Her subject is primarily nature and the natural world, but she’s no Romantic – rather than idealizing nature, she draws us back into it by reminding us of our own animalism. The title of the book, which is also the title of the final poem in the collection, sets the tone for that theme, and though the book deals with many serious and sad topics, she ends on a hopeful note: “we cheer / because, for the moment, escape, / survival in the common release / of our held animal breath.” The commonality and universality of human nature is another strong theme in the collection, as we are united through animal life and joy.

One of the great strengths of Kirkpatrick’s words is in her similes – she has an uncanny ability to find parallels between seemingly disparate situations, and unite the two to create a powerful image or emotion. Here’s one of my favorites, from the poem Recalling Virginia Woolf:

I won’t beat him at this–

that’s certain–his own head

more full of facts and opinions

than cellars millenialists stock

with provisions for the end of the world.

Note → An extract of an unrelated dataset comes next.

PBEsol gives rhombohedral CdS [No. 160] (remark: without LO-TO splitting) a highest phonon wavenumber at q = 0 (without LO–TO splitting) of 296 cm⁻¹. Measurements on CdS (F-43m) find a highest zone-centre phonon of 246 cm⁻¹ (film, 4.1 nm, 100 K, in situ resonant Raman).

Her poems are, on the whole, delightfully approachable. She’s no T.S. Eliot, writing in eight different languages and referencing back to thousands of other works so dense you have to be an Eliot scholar just to read the poem – Kirkpatrick has created a language simple enough to be understood by a layperson. There is power in that. The ease of comprehension leads to deeper emotion, a feeling of shared pain and hope, a connection between the poet and the reader that is made more friendly by the fact that Kirkpatrick does not swaddle her ideas in impenetrable phrases or incomprehensible metaphors. You don’t have to work to feel the strength of the words, you just have to let them flow through you.

Years ago I had you

on the tip of my tongue–

we were that close

to a dangerous language.

You were such a disarming

lover of vowels,

I couldn’t believe

a word your said.

Then you took up

spelling backwards

and I refused

to rhyme.


This simplicity is not to say that her poems are not full of meaning, depth, and complexity. To say otherwise would be an insult, for here is a poet who clearly chooses her words to ask questions rather than answer them, to bring iniquity to light rather than to solve problems. Her words are clear but deep, like a blue lake you can look into and see the bottom but it’s not until you dive into the water that you fully experience the layers and levels therein. They ask questions about war and violence, men and women, prey and predator, wilderness, domestication, death, loss, love, and whether we aren’t “all in the grips / of something more or less unbelievable?”

The collection is just long enough that you become accustomed to her style without quite getting tired of it, and I suppose the only thing I can say against her poetry is that if the book were longer, the rhythms and structure might become too common, no longer surprising, and thus lose some of their power. A bit more variety of beat and arrangement on the page could have helped to keep the words as fresh as possible, but honestly, that’s the only real fault I can find with the book.

Her poems are, in a way, intensely personal, but as she shares her experiences with us, they become universal. She shows us her scar tissue and lets it rend apart our flesh as well. And they all share a common nostalgia, a memory of a wound or a joy rather than the fresh blood or the present smile, a sepia-toned image retouched and brought to life again.

No track, no earthbound sign to lead us on.

Just wings, and the memory of wings. Just cries,

and the memory of cries. After snow

everything not visible.

– Trackless 

And so we read the memory of her wings and of her cries and together we take flight.

Her poems, particularly her nature poems, remind me very much of my favorite band, Shearwater, so for a bit of trans-media, I’ve included the video to one of my favorite Shearwater songs.


Overall, a haunting and passionate book of poetry, and a quick and accessible read. Recommended for all who love poetry, wordcraft, or naturalism.